- **What the task asks**
Lines from the one containing "modulus = 76.4" to the end of the entries below must be reproduced exactly, with both end lines kept and no other line added.

Supplied entries START

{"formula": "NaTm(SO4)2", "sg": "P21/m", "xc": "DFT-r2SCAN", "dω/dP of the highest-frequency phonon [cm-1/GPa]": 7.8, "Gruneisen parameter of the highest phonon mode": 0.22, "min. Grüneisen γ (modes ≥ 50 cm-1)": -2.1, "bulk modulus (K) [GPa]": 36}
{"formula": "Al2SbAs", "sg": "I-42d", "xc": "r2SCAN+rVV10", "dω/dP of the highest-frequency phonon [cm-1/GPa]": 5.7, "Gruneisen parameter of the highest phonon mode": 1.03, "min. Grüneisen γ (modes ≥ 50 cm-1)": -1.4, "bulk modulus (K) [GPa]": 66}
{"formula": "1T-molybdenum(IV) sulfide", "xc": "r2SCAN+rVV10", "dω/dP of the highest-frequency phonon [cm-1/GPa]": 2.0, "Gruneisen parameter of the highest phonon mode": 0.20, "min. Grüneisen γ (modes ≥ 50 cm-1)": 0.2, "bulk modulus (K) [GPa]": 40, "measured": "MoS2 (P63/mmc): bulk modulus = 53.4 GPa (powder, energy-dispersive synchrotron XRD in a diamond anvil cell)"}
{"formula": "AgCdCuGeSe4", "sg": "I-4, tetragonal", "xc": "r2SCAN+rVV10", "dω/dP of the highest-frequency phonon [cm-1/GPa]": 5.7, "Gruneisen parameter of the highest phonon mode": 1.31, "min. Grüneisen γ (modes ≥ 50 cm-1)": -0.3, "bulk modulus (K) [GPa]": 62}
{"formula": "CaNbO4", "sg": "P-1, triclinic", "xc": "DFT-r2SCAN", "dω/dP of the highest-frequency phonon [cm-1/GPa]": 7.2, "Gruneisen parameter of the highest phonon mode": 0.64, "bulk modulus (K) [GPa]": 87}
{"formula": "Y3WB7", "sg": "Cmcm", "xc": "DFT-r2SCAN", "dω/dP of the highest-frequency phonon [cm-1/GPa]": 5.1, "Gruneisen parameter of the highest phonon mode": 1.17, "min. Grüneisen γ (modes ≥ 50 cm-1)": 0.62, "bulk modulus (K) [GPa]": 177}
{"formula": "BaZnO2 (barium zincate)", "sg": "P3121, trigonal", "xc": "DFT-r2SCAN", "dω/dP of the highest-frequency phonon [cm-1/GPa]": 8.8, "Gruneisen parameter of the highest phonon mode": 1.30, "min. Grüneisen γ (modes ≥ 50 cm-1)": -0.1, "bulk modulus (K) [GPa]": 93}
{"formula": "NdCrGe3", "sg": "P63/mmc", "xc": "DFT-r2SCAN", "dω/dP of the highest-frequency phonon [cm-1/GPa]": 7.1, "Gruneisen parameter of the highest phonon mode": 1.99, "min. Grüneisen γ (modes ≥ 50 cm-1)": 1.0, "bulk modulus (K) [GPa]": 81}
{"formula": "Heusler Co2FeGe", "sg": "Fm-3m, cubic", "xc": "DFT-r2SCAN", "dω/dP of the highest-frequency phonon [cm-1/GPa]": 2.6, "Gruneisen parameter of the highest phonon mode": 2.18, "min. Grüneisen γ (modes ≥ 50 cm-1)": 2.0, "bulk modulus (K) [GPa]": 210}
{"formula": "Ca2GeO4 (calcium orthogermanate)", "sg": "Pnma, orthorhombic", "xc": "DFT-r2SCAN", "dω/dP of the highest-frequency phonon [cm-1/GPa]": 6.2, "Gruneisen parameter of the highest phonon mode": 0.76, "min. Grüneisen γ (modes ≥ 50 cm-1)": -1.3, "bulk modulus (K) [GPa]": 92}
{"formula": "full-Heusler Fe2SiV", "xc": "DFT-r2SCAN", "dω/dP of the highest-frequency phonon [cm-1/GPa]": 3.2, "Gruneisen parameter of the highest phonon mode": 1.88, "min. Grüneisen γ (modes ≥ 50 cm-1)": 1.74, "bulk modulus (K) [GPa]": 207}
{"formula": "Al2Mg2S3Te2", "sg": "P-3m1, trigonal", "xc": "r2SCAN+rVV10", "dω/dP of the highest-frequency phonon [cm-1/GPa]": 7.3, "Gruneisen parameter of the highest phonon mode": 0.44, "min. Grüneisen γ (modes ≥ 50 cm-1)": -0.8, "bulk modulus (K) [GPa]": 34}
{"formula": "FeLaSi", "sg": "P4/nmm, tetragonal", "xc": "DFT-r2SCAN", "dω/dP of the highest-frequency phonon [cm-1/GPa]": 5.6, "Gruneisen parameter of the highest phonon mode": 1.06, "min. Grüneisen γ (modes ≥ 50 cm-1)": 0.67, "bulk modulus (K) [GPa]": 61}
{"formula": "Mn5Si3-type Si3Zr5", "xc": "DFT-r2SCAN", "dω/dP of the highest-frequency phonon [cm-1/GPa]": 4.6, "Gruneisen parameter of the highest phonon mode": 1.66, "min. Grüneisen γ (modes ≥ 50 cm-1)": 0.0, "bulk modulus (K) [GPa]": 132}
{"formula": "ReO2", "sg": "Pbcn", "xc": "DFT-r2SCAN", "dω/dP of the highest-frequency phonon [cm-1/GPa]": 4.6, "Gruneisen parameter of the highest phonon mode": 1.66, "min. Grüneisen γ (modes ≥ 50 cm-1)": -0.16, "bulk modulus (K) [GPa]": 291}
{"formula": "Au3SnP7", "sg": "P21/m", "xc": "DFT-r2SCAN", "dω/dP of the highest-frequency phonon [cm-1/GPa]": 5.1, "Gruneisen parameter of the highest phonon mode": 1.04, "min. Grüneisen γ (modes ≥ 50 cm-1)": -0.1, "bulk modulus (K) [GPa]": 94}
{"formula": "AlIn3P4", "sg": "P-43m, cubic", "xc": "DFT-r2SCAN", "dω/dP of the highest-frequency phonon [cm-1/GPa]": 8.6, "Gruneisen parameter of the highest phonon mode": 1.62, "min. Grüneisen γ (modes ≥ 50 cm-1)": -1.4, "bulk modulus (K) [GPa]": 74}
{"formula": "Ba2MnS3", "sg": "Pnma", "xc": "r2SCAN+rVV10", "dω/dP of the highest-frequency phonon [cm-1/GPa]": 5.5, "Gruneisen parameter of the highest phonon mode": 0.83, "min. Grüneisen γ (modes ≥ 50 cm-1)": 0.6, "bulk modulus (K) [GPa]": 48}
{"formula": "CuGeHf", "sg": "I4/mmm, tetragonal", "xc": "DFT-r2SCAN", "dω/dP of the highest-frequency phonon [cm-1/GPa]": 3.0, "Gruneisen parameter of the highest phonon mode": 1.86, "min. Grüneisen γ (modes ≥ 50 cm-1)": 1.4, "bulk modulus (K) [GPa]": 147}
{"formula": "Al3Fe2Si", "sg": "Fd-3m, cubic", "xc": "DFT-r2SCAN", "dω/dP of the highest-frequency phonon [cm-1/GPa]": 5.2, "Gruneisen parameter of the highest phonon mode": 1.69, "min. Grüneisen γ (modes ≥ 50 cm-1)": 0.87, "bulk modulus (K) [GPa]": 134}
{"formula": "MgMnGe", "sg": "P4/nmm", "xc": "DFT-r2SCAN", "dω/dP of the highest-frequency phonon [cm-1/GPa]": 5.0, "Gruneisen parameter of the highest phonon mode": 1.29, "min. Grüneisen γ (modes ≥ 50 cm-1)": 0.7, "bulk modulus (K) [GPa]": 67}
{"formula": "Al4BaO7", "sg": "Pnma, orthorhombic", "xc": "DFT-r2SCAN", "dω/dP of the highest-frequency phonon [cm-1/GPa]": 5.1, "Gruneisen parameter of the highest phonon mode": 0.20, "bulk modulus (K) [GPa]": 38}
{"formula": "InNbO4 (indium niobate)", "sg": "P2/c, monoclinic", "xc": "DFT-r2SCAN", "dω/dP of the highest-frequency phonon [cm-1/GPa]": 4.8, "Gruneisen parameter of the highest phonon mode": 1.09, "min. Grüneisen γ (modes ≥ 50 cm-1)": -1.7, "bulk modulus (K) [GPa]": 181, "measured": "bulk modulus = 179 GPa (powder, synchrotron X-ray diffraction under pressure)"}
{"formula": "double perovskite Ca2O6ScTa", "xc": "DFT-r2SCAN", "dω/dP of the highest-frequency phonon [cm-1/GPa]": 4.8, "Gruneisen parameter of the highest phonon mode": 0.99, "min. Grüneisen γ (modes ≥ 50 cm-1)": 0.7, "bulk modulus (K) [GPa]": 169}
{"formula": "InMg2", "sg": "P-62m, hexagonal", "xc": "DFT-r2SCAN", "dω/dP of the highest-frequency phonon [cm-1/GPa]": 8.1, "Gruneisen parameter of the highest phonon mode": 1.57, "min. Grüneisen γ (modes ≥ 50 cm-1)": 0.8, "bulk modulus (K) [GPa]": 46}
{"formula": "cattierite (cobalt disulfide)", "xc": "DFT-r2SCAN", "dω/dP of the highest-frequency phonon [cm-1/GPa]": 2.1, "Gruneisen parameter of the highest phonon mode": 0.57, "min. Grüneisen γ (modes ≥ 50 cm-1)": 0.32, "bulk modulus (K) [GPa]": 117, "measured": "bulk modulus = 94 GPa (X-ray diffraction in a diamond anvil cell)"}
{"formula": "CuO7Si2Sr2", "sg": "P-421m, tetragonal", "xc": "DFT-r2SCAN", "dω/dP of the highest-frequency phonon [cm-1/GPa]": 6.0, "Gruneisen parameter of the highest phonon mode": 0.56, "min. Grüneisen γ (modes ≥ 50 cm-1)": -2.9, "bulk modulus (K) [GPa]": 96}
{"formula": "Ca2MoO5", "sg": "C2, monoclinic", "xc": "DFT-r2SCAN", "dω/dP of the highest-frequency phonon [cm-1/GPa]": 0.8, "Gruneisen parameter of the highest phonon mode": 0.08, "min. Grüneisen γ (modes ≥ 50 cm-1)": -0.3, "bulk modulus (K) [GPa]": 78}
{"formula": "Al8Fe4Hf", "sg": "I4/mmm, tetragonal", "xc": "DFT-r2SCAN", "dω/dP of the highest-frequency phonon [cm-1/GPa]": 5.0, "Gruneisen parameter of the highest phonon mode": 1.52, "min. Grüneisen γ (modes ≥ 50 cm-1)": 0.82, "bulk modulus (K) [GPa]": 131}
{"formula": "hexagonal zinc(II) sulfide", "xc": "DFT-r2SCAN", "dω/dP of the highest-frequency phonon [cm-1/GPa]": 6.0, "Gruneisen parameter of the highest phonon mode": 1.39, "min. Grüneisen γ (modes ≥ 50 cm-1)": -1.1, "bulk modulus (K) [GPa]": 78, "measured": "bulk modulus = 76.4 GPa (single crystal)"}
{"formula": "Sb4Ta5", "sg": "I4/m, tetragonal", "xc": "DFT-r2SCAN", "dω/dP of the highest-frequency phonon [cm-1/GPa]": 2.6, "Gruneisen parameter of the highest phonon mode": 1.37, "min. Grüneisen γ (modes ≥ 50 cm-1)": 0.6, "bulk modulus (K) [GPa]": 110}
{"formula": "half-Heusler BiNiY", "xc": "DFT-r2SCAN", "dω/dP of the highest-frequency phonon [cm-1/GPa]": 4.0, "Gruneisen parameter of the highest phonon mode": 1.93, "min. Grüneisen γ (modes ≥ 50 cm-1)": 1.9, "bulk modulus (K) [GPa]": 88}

Supplied entries END

- **Your solution**
{"formula": "hexagonal zinc(II) sulfide", "xc": "DFT-r2SCAN", "dω/dP of the highest-frequency phonon [cm-1/GPa]": 6.0, "Gruneisen parameter of the highest phonon mode": 1.39, "min. Grüneisen γ (modes ≥ 50 cm-1)": -1.1, "bulk modulus (K) [GPa]": 78, "measured": "bulk modulus = 76.4 GPa (single crystal)"}
{"formula": "Sb4Ta5", "sg": "I4/m, tetragonal", "xc": "DFT-r2SCAN", "dω/dP of the highest-frequency phonon [cm-1/GPa]": 2.6, "Gruneisen parameter of the highest phonon mode": 1.37, "min. Grüneisen γ (modes ≥ 50 cm-1)": 0.6, "bulk modulus (K) [GPa]": 110}
{"formula": "half-Heusler BiNiY", "xc": "DFT-r2SCAN", "dω/dP of the highest-frequency phonon [cm-1/GPa]": 4.0, "Gruneisen parameter of the highest phonon mode": 1.93, "min. Grüneisen γ (modes ≥ 50 cm-1)": 1.9, "bulk modulus (K) [GPa]": 88}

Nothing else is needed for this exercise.